I am that strange breed of woman. The kind that hates shopping. My first few minutes in a shopping mall are spent taking in the sounds, the smells, the colours and possibilities of so many purchases. I wander around aimlessly, distracted by everything I did not come to the mall for. Finally, I get focused on whatever it was I went there to buy, in one of the usual places (Bluenotes for jeans, Suzy Shier for office clothes, Sirens for party outfits). By now the formaldehyde (that they put in the clothes to keep them “fresh” on the shelves for months) is getting to me and I’m incredibly thirsty and I have a headache. I know the clothes in these stores fit me, so I grab my size in a few different colours and head home. I hate trying clothes on – especially in those stores that don’t offer mirrors in the change rooms. Inevitably I will get home and realize something doesn’t quite fit – usually because they have changed the style (making the waist extra low so that you look like a plumber when you sit down, for example). Still, I would rather return to the mall another day with a return than spend an extra half hour trying things on. I realize this doesn’t really make sense but that’s the way I roll. Buyer’s remorse is a common malady for me.
So one day after Christmas I ran into Bayshore and picked up two different pairs of Paris style Bluenotes in waist size 30, length 34. Same style and size I’ve worn for two years, since I gained my Farmwife fifteen. One of the pairs was a dark denim (for work) and the other was a light stonewash (for play). I wore the dark pair a couple of times but it was at least a week before I got around to trying on the light pair.

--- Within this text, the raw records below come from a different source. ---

Calculated properties

Within DFT-LDA, GePtTi in P6₃/mmc is found to have an average volume per atom of 14.9 A^3/atom.

AlGaN₂ in Pmmn (P = 4 GPa) was studied in DFT-LDA, where its average volume per atom equals 8.6 A^3/atom.

Within r2SCAN+rVV10, Rh₂Ta₅ in I4/mmm is found to have an average volume per atom of 16.7 A^3/atom.

CuW₃ in Immm was studied in PET-OMat-S (machine-learned potential), where its average volume per atom equals 15.3 A^3/atom.

Within r2SCAN meta-GGA, Ni2Ga2Ge in P-3m1 is found to have an average volume per atom of 13.7 A^3/atom.

Within vdW-DF3-opt1, NiAs-type STi is found to have an average volume per atom of 14.5 A^3/atom. Experimentally, it has a volume of 15.18 Å³/atom (diffraction).

LaNi3Cu2 in P6/mmm (+2.4% biaxial strain in the (0001) plane) was studied in r2SCAN meta-GGA, where its average volume per atom equals 14.9 A^3/atom.

LaPtGe2Sn in I4mm was studied in r2SCAN-L, where its average volume per atom equals 22.4 A^3/atom.

Within DFT (PBEsol), AlAsGaP in R3m (-2% uniaxial deformation along [0001]) is found to have an average volume per atom of 21.2 A^3/atom.

Mg₅Se₄Te in R3m was studied in PET-OMat-S (machine-learned potential), where its average volume per atom equals 28.4 A^3/atom.

Within LDA+SOC, OV in R3̄m is found to have an average volume per atom of 8.3 A^3/atom. Experimentally, OV (Fm-3m) has a volume of 8.57 Å³/atom (diffraction).

As₂GaIn₃N₂ in Cm (biaxial ε_∥ = +1%, (010) plane) was studied in DFT (PBEsol), where its average volume per atom equals 19.9 A^3/atom.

And they didn’t fit. They were so tight, I felt like a stuffed sausage. If it wasn’t for the fact that the other jeans of a different denim but the same size fit perfectly, I would have thought that perhaps I had once again “blossomed”. But I hadn’t. I didn’t.
I was thinking these thoughts, summing up the effect in the full-length mirror in Paulina’s room, when something out the window caught my eye. One of my sheep was tangled in a length of twine at the hay feeder. She was lying on her side, struggling to free herself and only making it worse, of course. The twine was wound tightly around her neck.

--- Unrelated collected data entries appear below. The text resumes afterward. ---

tetragonal (P42/nmc) ZrO2 co-doped with 6.25 at.% Gd and 6.25 at.% Nb (cation basis), zero stress, one Zr28Gd2Nb2O64 special quasirandom structure (SQS) / HSE (remark: the same calculation in r2SCAN+rVV10 missed its lab check) / tr(ε^S)/3 (static, relative): 46.4 / minimum principal value of the static relative permittivity tensor at fixed strain: 20.6 / ε_2^S (static, ε_1^S ≤ ε_2^S ≤ ε_3^S, principal values): 55.4 / ε_max^S (static, largest principal value): 63.1
the transition state of the gas-phase abstraction Ir(EtCp)(cod) + H → Ir(cyclo[C(CH2CH2)CHCHCHCH])(cod) + H2, doublet path; cod: 1,5-cyclooctadiene / ωB97X-D3(BJ) / imaginary frequency magnitude: 1356 1/cm / Hirshfeld charge of the first reactant fragment: 0.04 e / N_α − N_β on the first reactant fragment: 0.62
dehydrated amorphous SiO2 surface exposing strained silicon atoms and bearing 1.4 free OH groups per square nanometer, C atom (in CH3; bonded to 3 H, and to Si of the surface) of reacted AlMe3 (split into C2H6Al (on O) and CH3 (on Si)), adsorbed at a surface density of 0.69 × 10¹⁴ per cm² / r²SCAN+rVV10 (remark: one small patch, and a learned potential made the glass; the surface is metastable, as it has a lower form; other products may be lower) / internuclear distance of the carbon-hydrogen bond: 1.09 Å / C–Si bond length to the surface: 1.84 Å / height relative to the topmost heavy atom of the surface before adsorption: 0.0 Å
amorphous oxide of In and Ga in the atomic ratio 1:1, O atom (neighbours In at 2.08 Å (which has 5 O), In at 2.14 Å (6 O), In at 2.18 Å (6 O)), defect-free, melt-quenched sample 1, broadened by 1 eV, energy scale aligned to the experimental peak of ZnO / LAK with a full core hole on r²SCAN geometries (remark: such values missed their lab check; a learned potential made the glass) / E_onset (O K-edge, σ = 0.25 Mb): 530.95 eV / center of mass of the O K-edge XAS spectrum between 528 and 548 eV: 538.24 eV / O K-edge XANES peak energy (peak 1 of 3): 532.4 eV / O K-edge XAS peak position (peak 2 of 3): 535.2 eV / hν at O K-edge XAS peak 3 of 3: 538.7 eV
180° polarization domain wall on the (010) plane of orthorhombic HfO2 (space group No. 29, Pca2_1), with the tetragonal pattern reversed and the polar layers in register, which is locally Pbca, strained across the polar axis by -3% along a and 0% along b / r²SCAN+rVV10 (remark: not checked against measurements) / DW energy: -59.7 mJ/m² / barrier for rigid one-step wall motion, O staying in its cation tetrahedron: 471.9 mJ/m² / intrinsic coercive field for rigid wall motion at 0 K, with O atoms staying within their cation tetrahedra: 33 MV/cm / polarisation change across the wall, with oxygen remaining in its cation tetrahedron: 116.4 μC/cm2 / domain-wall expansion (wall-normal): -2 pm
vapor-phase elimination of atomic Cl from RhCl(CO)3 to give Rh(CO)3 / ωB97M-V//ωB97X-D3(BJ) (remark: not checked against measurements) / BDE(0 K): 3.71 eV
S in place of Ni at the Σ3 (111)[1-10] symmetric tilt boundary of CaF2-structure NiSi2, replacing nickel 0.4 Å from the grain-boundary plane, one solute atom for every 0.88 nm² / r²SCAN (remark: not checked against measurements; the solute relaxes over 1 Å off that site) / ΔE_seg from a substitutional site in bulk NiSi2 (negative = attractive): -2.46 eV
Si2ON2 (Cmc21), Ni on Si's site / r²SCAN with HSE06 band edges (remark: less sure for a partly filled d or f shell; a charge may not be stable; an unsure finite-size correction; the carriers may be the host's own; the host's gap may be too narrow; this method missed its lab check) / triple acceptor level (2−/3−) above E_v: 6.49 eV / triple acceptor level (2−/3−) below E_c: 0.12 eV
Cl-for-Sc substitution at the coincidence-site-lattice interface of Al3Sc(111) with O-terminated α-quartz SiO2(0001), substituting on the most compressed Sc site, one solute atom per 0.87 nm², matched at 3:4 surface cells, rotated by 30°, SiO2 strained by 1.7% and 1.7% / r²SCAN (remark: not checked against measurements; an idealized interface, with no sites tried inside the SiO2; the partner has distorted; a lower structure may exist; the solute relaxes over 1 Å off that site) / ΔE_seg from a substitutional site in bulk Al3Sc (negative = attractive): -4.08 eV
PH3/W(110), clean surface, coverage 0.88 per nm², reacted: split into PH (on W) and 2 × H (on W), 2 P-H bonds opened / rev-vdW-DF2 (remark: the same calculation in r2SCAN+rVV10 missed its lab check; other products may be lower) / adsorption energy of the reacted state relative to the gas-phase molecule (negative if exothermic): -3.88 eV
InAs (space group F-43m) doped with 6.6×10²⁰ cm⁻³ O occupying 3.7% of the As sublattice, ordered neutral dopants, r2SCAN+rVV10 lattice parameters of the pristine host, spin-orbit coupling neglected / r²SCAN (remark: not checked against measurements; its carriers are neither clearly free nor bound) / change in VBM energy due to doping, with the host atom cores as reference: -0.060 eV / band-unfolding weight of the VBM state: 91 % / O share of the VB edge: 0.9 %
hydroxylated β-Ga2O3(010), with 5.8 terminal OH and 5.8 bridging OH per nm², reaction O-H* + O-GaEt2* → (O)2GaEt* + C2H6 (later ligand exchange; following O-H* + GaEt3 → O-GaEt2* + C2H6; the grafted Ga is bonded to one O and one OH of the surface), 1.37 nm² cell / r²SCAN+rVV10 / ZPVE correction to the activation barrier: -0.13 eV / zero-point correction to ΔE_rxn, to the separated products: 0.00 eV
gas-phase reaction B(iBu)3 → BH(iBu)2 + Me2C=CH2 / ωB97M-V (remark: this method missed its lab check; the saddle lies below the separated products) / H_TS − H_reactants at 298 K, single step: 115.4 kJ mol⁻¹ / one-step free-energy barrier, ΔG‡, at T = 298 K and p = 1 bar: 118 kJ mol⁻¹ / one-step free-energy barrier, ΔG‡, at T = 500 K and p = 1 bar: 119 kJ mol⁻¹ / one-step free-energy barrier, ΔG‡, at T = 700 K and p = 1 bar: 120 kJ mol⁻¹ / entropy change from reactants to transition state at 298 K and 1 bar, one step: -9 J/(mol K)
RuO4(g) + 4/5 Si2H6(g) = Ru(s) + 8/5 SiO(g) + 12/5 H2O(g) / rev-vdW-DF2 (remark: this method missed its lab check, putting depositions too far uphill) / reaction energy (electronic): -4.40 eV / ΔG at 200 °C with each gas at 1 bar: -5.65 eV / ΔG at 300 °C with each gas at 1 bar: -5.97 eV / ΔG at 400 °C with each gas at 1 bar: -6.29 eV
the reaction SiH2Cl* → SiH2* + Cl* on Co/Si-terminated CoSi2(110) / harmonic transition-state theory on rev-vdW-DF2 (remark: this method missed its lab check on barriers) / decadic logarithm of the forward rate coefficient in s⁻¹ at 200 °C: 7.7 / decadic logarithm of the forward rate coefficient in s⁻¹ at 300 °C: 8.6 / decadic logarithm of the forward rate coefficient in s⁻¹ at 400 °C: 9.3 / log10 of the reverse rate coefficient in s⁻¹ per surface site at 300 °C, for unit coverages of the reacting species: 8.7
F atom transfer from adsorbed SiF2 to the Si-terminated (112) surface of tetragonal MoSi2, leaving SiF* / harmonic transition-state theory on optB88-vdW//rev-vdW-DF2 (remark: the same calculation in rev-vdW-DF2 missed its lab check on barriers; the surface itself rearranges) / decadic logarithm of the forward rate coefficient in s⁻¹ at 200 °C: 4.9 / decadic logarithm of the forward rate coefficient in s⁻¹ at 300 °C: 6.2 / decadic logarithm of the forward rate coefficient in s⁻¹ at 400 °C: 7.1 / log10 of the reverse rate coefficient in s⁻¹ per surface site at 300 °C, for unit coverages of the reacting species: 5.7 / log10 of the reaction probability per incident gas molecule at 300 °C: 0.0
gas-phase reaction GeI4 + H2S → GeI3(SH) + HI / r²SCAN-D4//PBE0-D3(BJ) (remark: not checked against measurements; the barrier from the reactants' complex may be much higher) / ΔH^‡ at 298 K for one step, referenced to isolated reactants: 111.8 kJ mol⁻¹
gaseous BiI2, name: bismuth diiodide / CCSD(T)//ωB97X-D3(BJ) (remark: not checked against measurements; probably a little low, as the bonds to iodine come out too short) / VEA: 2.12 eV / vertical detachment energy of the anion: 3.41 eV
diamond cubic Si (Fd-3m), Se–Ge complex (Se_Si–Ge_Si), charge 0, atom: Si with 3 Si at 2.33 to 2.34 Å and 1 Se at 2.49 Å, 2.5 Å from the defect / PBEsol ΔSCF on r²SCAN geometries (remark: such values missed their lab check; one k-point can split like atoms by about 0.3 eV; the frozen core may make Si's shifts 10 to 20% too large) / Si 2p XPS chemical shift relative to the defect-free host: 0.29 eV
gaseous GeMeCl, name: chloro(methyl)germanium / ωB97X-D3(BJ) / Ge partial atomic charge (Hirshfeld): 0.32 e / total Hirshfeld charge of the methyl group: -0.11 e / Cl partial atomic charge (Hirshfeld): -0.21 e
TMGa on the bare GaN(10-10) surface, intact molecule, surface coverage 1.01 nm^-2 / rev-vdW-DF2//r²SCAN+rVV10 (remark: not checked against measurements; at best metastable, as a reacted form is lower in r2SCAN+rVV10) / adsorption energy, negative when adsorption is favourable: -1.36 eV
amorphous In-Ga-Zn oxide (In:Ga:Zn = 2:3:1), H atom (neighbours Ga at 1.54 Å (which has 3 O); nearest O at 2.24 and 2.62 Å) at an O vacancy holding one H (charge 0; as H on metal; the missing O was bonded to 2 Ga and 1 Zn; nearest metals Zn at 2.1 Å, In at 2.1 Å, In at 2.5 Å, Ga at 3.2 Å and Ga at 3.6 Å) / r²SCAN (remark: not checked against measurements; a learned potential made the glass; this form is never the stable one in HSE06) / one-third of the trace of the ¹H hyperfine tensor: 6.5 MHz / principal ¹H hyperfine coupling constant of least magnitude: 5.1 MHz / A_mid(¹H) (hyperfine principal value of intermediate magnitude): 5.4 MHz / ¹H HFCC (largest-magnitude principal component): 9.1 MHz
β-Si3N4, Si-site Ga (Ga_Si), -1 charge state, 1 × 10²⁰ defects per cm³, excluding scattering by free carriers, isotropic average / HSE06 (partly with r²SCAN force constants) + T-matrix and Boltzmann transport (remark: the same calculation in r2SCAN missed its lab check on dopants that give free carriers; the defect's scattering is probably a little low; this method makes the pure crystal's conductivity far too high) / lattice thermal conductivity at 300 K with a boundary scattering length of 20 nm: 18.0 W/mK / lattice thermal conductivity at 300 K with a boundary scattering length of 100 nm: 34.0 W/mK / lattice thermal conductivity at 300 K with a boundary scattering length of 1000 nm: 59.0 W/mK
gaseous AlFI, name: fluoroiodoaluminium / ωB97M-V//ωB97X-D3(BJ) / Al 3s component of the MO hosting the attached electron after geometry relaxation of the anion: 48 % / I 5p component of the MO hosting the attached electron after geometry relaxation of the anion: 26 % / Al 3p component of the MO hosting the attached electron after geometry relaxation of the anion: 17 % / F 2p component of the MO hosting the attached electron after geometry relaxation of the anion: 4 % / share of the attached electron's orbital in the relaxed anion not accounted for by the isolated atoms' occupied shells: 5 % / RMS orbital radius of the additional electron in the relaxed negative ion: 2.3 Å
tetragonal CaAl4 (I4/mmm), Al–vacancy pair on the Ca sublattice / GGA-PBEsol (remark: the same calculation in r2SCAN missed its lab check on diffusion in compounds) / effective E_f of the defect in stoichiometric material at 300 °C: 1.01 eV
Ag (Fm-3m), Cr on Ag's site / RPBE / m_loc(Cr defect), sign relative to the total moment of the cell: 4.01 Bohr magnetons
hydroxylated monoclinic ZrO2(-111), with 4.5 bridging OH per nm², reaction O-H* + Ru(tmm)(CO)3 → O-Ru(CO)3(tmm·H)* (Ru(tmm)(CO)3 = tricarbonyl(trimethylenemethane)ruthenium) at a full inhibitor layer of butanethiol (bound by BuSH + OH* → C4H9S* + H2O; 3.0 per nm²), 1.33 nm² cell, gas at 10 Pa / transition-state theory on HSE06-D3(BJ)//r²SCAN+rVV10 (remark: not checked against measurements; other bonds change too; the product can fall back, so it assumes a further step that takes 1 s; with estimated vibrations) / log10 of net reaction events per site per second at 150 °C, disregarding competing reactions: -14.0 / log10 of net reaction events per site per second at 250 °C, disregarding competing reactions: -13.9 / log10 of net reaction events per site per second at 350 °C, disregarding competing reactions: -13.8
gaseous NbF2Cl, name: chlorodifluoroniobium / PBE0-D3(BJ)//ωB97X-D3(BJ) (remark: not checked against measurements; a ground state's spin is unsure) / EA_adiab: 1.32 eV / vertical detachment energy of the anion: 1.91 eV
low-density a-InGaZnO4 (ρ = 5.53 g/cm³), O atom (bonded to 1 Ga and 2 Zn at 1.83 to 1.90 Å), non-defective cell, melt-quench realization 4 / HSE06 on r²SCAN geometries (remark: such values missed their lab check; a learned potential made the glass) / nuclear quadrupole coupling constant C_Q of ¹⁷O: 5.57 MHz
AlH3/Cu(111) / optB88-vdW//rev-vdW-DF2 (remark: the same calculation in rev-vdW-DF2 missed its lab check; some starts fell apart, so it may be short-lived) / surface binding energy of the adsorbate, E_b (negative if bound): -1.68 eV / ΔE_form with Al(s) and H2(g) as reference states: -0.47 eV
4H-SiC(0001) surface with each topmost Si atom terminated by one H atom, etch step (*C)3SiH + HF(g) → (*C)2SiHF + *CH (HF breaking the Si-C back bond), computational cell spanning 0.98 nm² in the surface plane / r²SCAN+rVV10 (remark: on the hexagonally stacked one of this polytype's two terraces; charges from the smooth valence density) / net Bader charge on the C atom involved in the reaction at the transition state: -2.59 e / net Bader charge on the Si atom involved in the reaction at the transition state: 2.76 e / net Bader charge on the F atom involved in the reaction at the transition state: -0.80 e / net Bader charge on the H atom involved in the reaction at the transition state: 0.56 e
a shorted capacitor of tetragonal (P4mm) PbTiO3 (001) between Rh(001) electrodes, 17 cation planes thick, ending in PbO, fcc Rh strained to fit the film, abrupt single-domain model, at the interface that the polarization points away from / r²SCAN+rVV10 (remark: not checked against measurements) / area-normalised count of contacts from film oxygen to electrode rhodium: 6.6 per nm² / minimum distance between O in the film and Rh in the electrode: 1.95 Å / interatomic distance averaged over O(film)···Rh(electrode) contacts: 1.95 Å / area-normalised count of contacts from film lead to electrode rhodium: 6.6 per nm² / minimum distance between Pb in the film and Rh in the electrode: 2.69 Å / interatomic distance averaged over Pb(film)···Rh(electrode) contacts: 2.69 Å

I ran down the stairs, threw on my barn coat and stepped into my boots. Grapping the exacto knife on my way through the stable, I quietly rounded the bale from the opposite side, sneaking up on the sheep. She was making a strange moaning noise. I dropped down onto my knees, straddling her. Still lying on her side, she attempted to bolt away from me. I gently sat on her and searched through her fleece with my fingers until I found the twine. I cut it with the knife and freed her. I checked her all over for damage before I got up and helped her to her spindly feet.
It was at that moment that I realized I was still wearing the jeans. Without snowpants. And I had straddled a smelly, lanolin-laced sheep. The jeans didn’t fit. I had to return them. Yes, they cost me a grand $20. But I am a low-maintenance chick. And $20 is $20.
It’s a good thing I didn’t get tossed into the manure pile.
The next day, I headed back to Bayshore, and returned the jeans for another pair of the same style and size but still another denim. This time I tried them on. They fit fine. Tighter than the dark denim but not as restrictive as the light ones.
I don’t imagine Bluenotes incorporates a return policy wherein the merchandised is laundered before it returns to the shelves. And so I would like to declare, if you are the person who has purchased my returned pair of stonewash Paris style Bluenotes jeans in size 30 waist, 34 length, and you sense the faint scent of sheep on the denim, I apologize. And I assure you, the sheep that was straddled was a particularly clean one.